Towards the end of my first year teaching, I was in the faculty room during my end-of-the-day planning period, as I often was. (Teaching in an interior room with no windows all day is enough to drive you stir crazy.) As I sat there, grading papers or whatnot, someone from the main office buzzed the room and requested that "a male teacher" report to the office immediately.
All eyes fell on me, as I was the only male teacher in the room. This could only mean one thing, really, if they were summoning people with gender as the only criteria. Someone was going to be searched.
I arrived in the office and was told that someone had stolen an iPod in an art class and one kid -- let's call him J -- was accused. He was willing to have his backpack and person searched by the female Assistant Principal to prove his innocence, but a male faculty member needed to be present. The AP first asked him if he was carrying any item that was against the school rules, giving him a chance to fess up before the search began. He said he was clean, and the AP began to go through his bag. She took out his books, his notebooks, pens, and pencils, along with a sizable Tupperware container I was told he brought in for some sort of food fest in his Spanish class earlier in the day. We searched all these items. So far, so good.
Next, the kid was told to empty out his pockets, which he did, beginning with his jacket. Nothing incriminating. Pants pockets. Nothing. It looked like he was going to walk, until the AP noticed that he was wearing cargo pants. After a quick admonishment (cargo pants are against the school dress code), she told him to empty out the large pocket going down the right leg of the pants. He removed a keychain with a stainless steel pill fob on it, which she handed to me and told me to open.
And I did.
I would like to state, just for the record and not out of any sense of superiority, that I have never done drugs of any kind. I'm not much of a drinker either. I just don't quite understand the allure of ingesting a substance that impairs your judgment and changes your behavior, and after this day, I'm pretty sure J wasn't as keen on it either. I opened the pill fob and was hit by the pungent, sickly-sweet aroma long before I looked into the container and saw a small, mostly-smoked, hand-rolled butt. Apparently kept there for freshness.
I looked at J, expecting to see panic, but he was totally expressionless as I handed the fob to the AP. She looked in, then started shouting at him -- not for having the drugs, not even for not confessing he had drugs, but for stinking up her office. And it was pretty ripe. If I hadn't eased my way out of there, I may well have found up with my first case of chemically-induced munchies.

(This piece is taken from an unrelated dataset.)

Simulation summary

Within ωB97M-V//r2SCAN+rVV10, H2O on α-cristobalite SiO2(101) with 4.9 OCH3/nm² (not dissociated, surface concentration 0.61E14 cm-2) (remark: not checked against measurements; at best metastable, as a reacted form is lower in r2SCAN+rVV10) is found to have an adsorption energy (negative if bound) of -0.44 eV. the Ni/Si-terminated NiSi(111) slab with Al substituted for one of its top-layer Si atoms (unit cell with b < a < c) was studied in BEEF-vdW on rescaled rev-vdW-DF2 geometries (remark: the same calculation in rev-vdW-DF2 missed its lab check on pure metals), where its substitution energy (Al taken from solid Al, Si returned to solid Si) equals -0.13 eV and its segregation energy (from the like site 4.9 Å deep, negative if this site is favored) equals 0.00 eV. An As atom (bonded to 2 Ga at 2.40 to 2.50 Å and 2 In at 2.64 to 2.72 Å; 3.2 Å from the defect's centre; 4.0 Å into the In0.5Ga0.5As from the interface) at O on As's site with added H (charge +2; 3.0 Å into the In0.5Ga0.5As from the interface) in a stack of As-terminated In0.5Ga0.5As(001)/Al2O3 heterostructure was studied in r2SCAN ΔSCF on HSE06 geometries (remark: atoms' shifts narrowly missed their lab check; one small model of the interface; the alloy is an ordered stand-in), where its core-level As 3d binding-energy shift (relative to the same atom without the defect) equals 0.54 eV. Within r2SCAN with HSE06 band edges, a Pd-on-Si substitution in β-Si3N4 (remark: less sure for a partly filled d or f shell; the host's gap may be too narrow) is found to have a transition level above valence band (+1/0) of 0.76 eV, a transition level below conduction band (+1/0) of 5.00 eV, a transition level above valence band (0/-1) of 1.77 eV, a transition level below conduction band (0/-1) of 4.00 eV, a transition level above valence band (-1/-2) of 2.99 eV and a transition level below conduction band (-1/-2) of 2.78 eV. Within r2SCAN, the Al termination of CsCl-type NiAl(100) with atomic H adsorbed at a coverage of one atom per cell (slab cell with in-plane area A = 131 Å^2) (remark: not checked against measurements) is found to have a fraction of reflected electrons that keep their in-plane wavevector of 0.96 and a fraction of electrons reflected into another band of 0.00. Within LAK on r2SCAN geometries, an O atom (bonded to 1 In and 3 Zn; 3.25 Å from the defect) at an O vacancy (charge +2; the missing O was bonded to 1 In and 3 Zn; nearest metals Zn at 2.0 Å, In at 2.2 Å, Zn at 2.4 Å, Zn at 2.7 Å and Zn at 3.3 Å) in InGaZnO4 with an amorphous structure (remark: such values missed their lab check; a learned potential made the glass; includes a lasting rearrangement of the glass; the sign means little, as η is near 1) is found to have a quadrupole coupling C_Q of ¹⁷O of -2.05 MHz. HfSiSe in P4/nmm, no. 129 (at the r2SCAN equilibrium geometry) was studied in r2SCAN+SOC, where its ballistic conductance per area (across the (001) plane) equals 0.0728 ×10¹⁵ S/m², its ballistic conductance per area (across the (100) plane) equals 0.289 ×10¹⁵ S/m², its ballistic conductance per area (across the (110) plane) equals 0.267 ×10¹⁵ S/m², its ballistic conductance per area (across the (101) plane) equals 0.274 ×10¹⁵ S/m² and its ballistic conductance per area (across the (111) plane) equals 0.259 ×10¹⁵ S/m². A C atom (in C2H5; bonded to 3 H and C) of reacted ZnEt2 (split into C2H5Zn (on Ge) and C2H5 (on Si)) on H-terminated Si0.5Ge0.5(100)-(2×1) (one H per dimer atom) (coverage = 0.82/nm2) was studied in PBEsol ΔSCF on r2SCAN+rVV10 geometries (remark: its lab check passed, but had no case like this; one random arrangement of the alloy; other products may be lower), where its core-level C 1s binding energy (from the vacuum level of the adsorbate-free surface, calibrated to one measured line) equals 289.69 eV. An O atom (neighbours Zn at 1.93 Å (which has 3 O), In at 2.07 Å (4 O), In at 2.10 Å (6 O); 2.83 Å from the defect) at an O vacancy holding one H (charge -1; as H on metal; the missing O was bonded to 3 In and 1 Zn; nearest metals In at 1.9 Å, Zn at 2.3 Å, In at 2.3 Å, In at 2.5 Å and In at 3.7 Å) in amorphous In-Ga-Zn oxide (In:Ga:Zn = 5:1:3) was studied in r2SCAN ΔSCF (remark: not checked against measurements; a learned potential made the glass; it may ionize in a larger cell; metals trap two of the electrons, and in HSE06 such forms are almost never as stable as charge +1; without the cell's charged background, about 0.2 eV higher per unit of positive charge), where its core-level O 1s binding-energy shift (relative to its element's mean in the defect-free film) equals -0.76 eV. A surface Co atom (bonded to H and 7 Si; 0.5 Å below the adsorbate-free surface's top heavy atom) beside reacted SiH4 (split into SiH3 (on Co) and H (on Co and Si)) on bare CoSi2(111), ending in a Si-Co-Si trilayer (coverage 0.91 per nm²) was studied in RPBE ΔSCF on r2SCAN+rVV10 geometries (remark: its lab check passed, but had no case like this; its calibration, in a metal, may not carry over; other products may be lower), where its core-level Co 2p3/2 binding energy (from the Fermi level, calibrated to one measured line) equals 778.49 eV. Within a collision-limit estimate on PBE0-D3(BJ) with Lindemann falloff, the gas-phase reaction W((CH3)3CN)2(N(CH3)2)2 → W(CH3C(CH3)N)((CH3)3CN)(N(CH3)2)2 + CH3 (remark: not checked against measurements) is found to have a log10 of an upper bound on the rate constant in s⁻¹ (300 °C, in 100 Pa of N2) of -5.5. Within RPBE-D3//r2SCAN+rVV10, ZrCl4 adsorbed at the fluorinated (-111) face of monoclinic HfO2, 18.3 F per square nanometre (not dissociated, surface concentration 0.76E14 cm-2) (remark: not checked against measurements; partly dissociated, with a bond stretched by over 18%; the surface is metastable, as it has a lower form) is found to have an adsorption energy (negative if bound) of -0.09 eV. Within r2SCAN-D4/SMD//B3LYP-D4, the aqueous cleavage of the Si-Br bond of SiH2(SiH3)-Br (a cluster model of silicon after a halogen's etch) by OH⁻ (3 further explicit waters, etchant at 1 mol/L, direct path with no adduct) (remark: this method missed its lab check; the change with temperature is unreliable; rough, as its top isn't a saddle) is found to have a log10 of the Eyring rate per bond in s⁻¹ (80 °C, 1 mol/L of etchant) of 7.0. B at a substitutional site next to a Fe interstitial defect in diamond cubic Si in Fd-3m, no. 227 (charge 0, spin 3/2, about C3v symmetry, nucleus: Si with 4 Si at 2.35 to 2.36 Å, 4.54 Å from the atom with the most spin, mean of 3 alike) was studied in DD-PBE0 on HSE06 geometries (remark: the isotropic part lacks core polarization), where its isotropic ²⁹Si hyperfine coupling a equals -2.79 MHz and its axial ²⁹Si hyperfine coupling b (A∥ = a + 2b) equals -0.36 MHz. the gas-phase ion-pair formation e⁻ + Mo(NtBu)(NMe2)2 → Mo(NtBu)(NMe2)⁺ + NMe2⁻ + e⁻ was studied in PBE0-D3(BJ)//ωB97X-D3(BJ) (remark: not checked against measurements; a ground state's spin is unsure), where its thermochemical threshold energy at 0 K equals 8.68 eV. A Cu-on-Si substitution in sinoite (Si2N2O) (charge -1, spin 1, about C1 symmetry, nucleus: N with 2 Si at 1.67 Å and 1 Cu at 1.87 Å, 1.87 Å from the atom with the most spin) was studied in PBEsol on HSE06 geometries, where its isotropic ¹⁴N hyperfine coupling a equals 4.82 MHz, its axial ¹⁴N hyperfine coupling b (A∥ = a + 2b) equals 4.65 MHz, its quadrupole coupling eQVzz/h of ¹⁴N equals -1.47 MHz and its net spin on the atom (in its Voronoi cell) equals 0.197 electrons. Within r2SCAN-D4/SMD//B3LYP-D4, aqueous-phase scission of the gallium–phosphorus bond in GaCl2(H2O)-PH2 (a molecular model for GaP) by HBr (3 additional explicit water molecules, 1 M preassociated etchant, incoming ligand binds to the metal first) (remark: this method missed its lab check; the metal has fewer neighbors than in many solids, so may react far more easily than its film; the metal may hold too few waters; ωB97M-V's barriers on metals are below measured ones) is found to have a Gibbs energy barrier at 25 °C (largest rise from the reactants or any minimum reached first) of 26.2 kJ/mol and a log10 of the Eyring rate per bond in s⁻¹ (25 °C, 1 mol/L of preassociated etchant) of 8.2. Within PBEsol (partly with r2SCAN force constants) + T-matrix and Boltzmann transport, Y on Mg's site in MgO in Fm-3m (charge +1, no free-carrier scattering, 1e20 defects/cm³) (remark: the same calculation in r2SCAN missed its lab check on dopants that give free carriers) is found to have a lattice thermal conductivity at 300 K (with only the defect's mass change) of 44.9 W/(m K). Within r2SCAN, an O atom (bonded to 4 In; 3.73 Å from the defect) at interstitial H (charge -1; as H on metal; nearest metals In at 1.8 Å, In at 2.0 Å, Ga at 2.8 Å, In at 3.0 Å and Ga at 3.7 Å) in amorphous ternary oxide containing indium and gallium in a mole ratio of 3 to 1 (remark: such values missed their lab check; a learned potential made the glass; usually not the lowest form at this charge) is found to have a quadrupole coupling C_Q of ¹⁷O of -1.58 MHz and a field-gradient asymmetry η of 0.51. A S-on-O substitution in c-In2O3 (spin state with total moment 1 μB for defect charge +1 and 0 μB for defect charge 0) was studied in r2SCAN (remark: one charge is never the lowest (negative U); from an extrapolated curve; such barriers missed their lab check, and real ones can be far lower), where its Marcus capture barrier (electron capture at charge +1) equals 0.05 eV. the acid hydrolysis of the Si-O bond in the silicon oxynitride cluster model Si(NH2)(OH)2-OSiH3 by aqueous H3O⁺ (microsolvated by 3 extra waters, 1 mol/L etchant, associative route) was studied in DLPNO-CCSD(T)/CBS//B3LYP-D4 plus ωB97M-V/SMD solvation (remark: this method missed its lab check; in ωB97M-V/SMD it lies below a neighboring minimum, so is no barrier from that side), where its Gibbs energy of the second transition state relative to the separated reactants (H transfer, 25 °C) equals 5.3 kJ/mol. an isolated pair of neutral Kr and Pt atoms (lowest electronic state found, relative to the separate atoms) was studied in scalar-relativistic r2SCAN (remark: not checked against measurements; lacks spin-orbit coupling, which matters here), where its interaction energy (1.8 Å apart) equals 4.718 eV, its interaction energy (2 Å apart) equals 1.229 eV, its interaction energy (2.2 Å apart) equals 0.155 eV, its interaction energy (2.4 Å apart) equals 0.009 eV and its interaction energy (2.6 Å apart) equals 0.033 eV. Within harmonic transition-state theory on r2SCAN+rVV10//rev-vdW-DF2, Al–F bond cleavage in adsorbed Al(N(CH3)2)F to give adsorbed Al(N(CH3)2) and F on Al/Ir-terminated IrAl(110) (remark: the same calculation in rev-vdW-DF2 missed its lab check on barriers) is found to have a log10 of the forward rate constant in s⁻¹ (200 °C) of -1.0, a log10 of the forward rate constant in s⁻¹ (300 °C) of 1.6, a log10 of the forward rate constant in s⁻¹ (400 °C) of 3.5 and a log10 of the backward rate constant in s⁻¹ (300 °C, per site at unit coverages) of 11.3. AlN in the flat-layer P6_3/mmc-type hexagonal structure (planarity imposed), cation sites 6.25% occupied by Ge and 2.08% vacant for charge neutrality (zero stress, one Al44Ge3N48 special quasirandom structure (SQS)) was studied in PBEsol (remark: not checked against measurements), where its lattice constant a equals 3.301 Å and its lattice constant c equals 4.169 Å.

Here's the thing. J began to swear vehemently that he didn't know the butt was in there, and honestly, I believed him. If he had known about it, he would have been scared when the fob was found, when I screwed it open, when I handed it to the AP... but he had no reaction until she actually showed him what was inside, at which point his face contorted into pure terror. But I also believe that he didn't know what was in there at that time, not because such things were never in his pill fob.
Ironically, he was totally innocent of stealing the iPod, an offense which -- while serious -- would have had a much more lenient sentence than the one-year term in an off-campus facility he wound up getting.
The moral of the story, kids? If you're going to hide your pot in your little brother's pill fob, make sure he doesn't get accused of theft that day, or you're going to be out... I dunno... ten, fifteen bucks? I've got no idea what those things cost.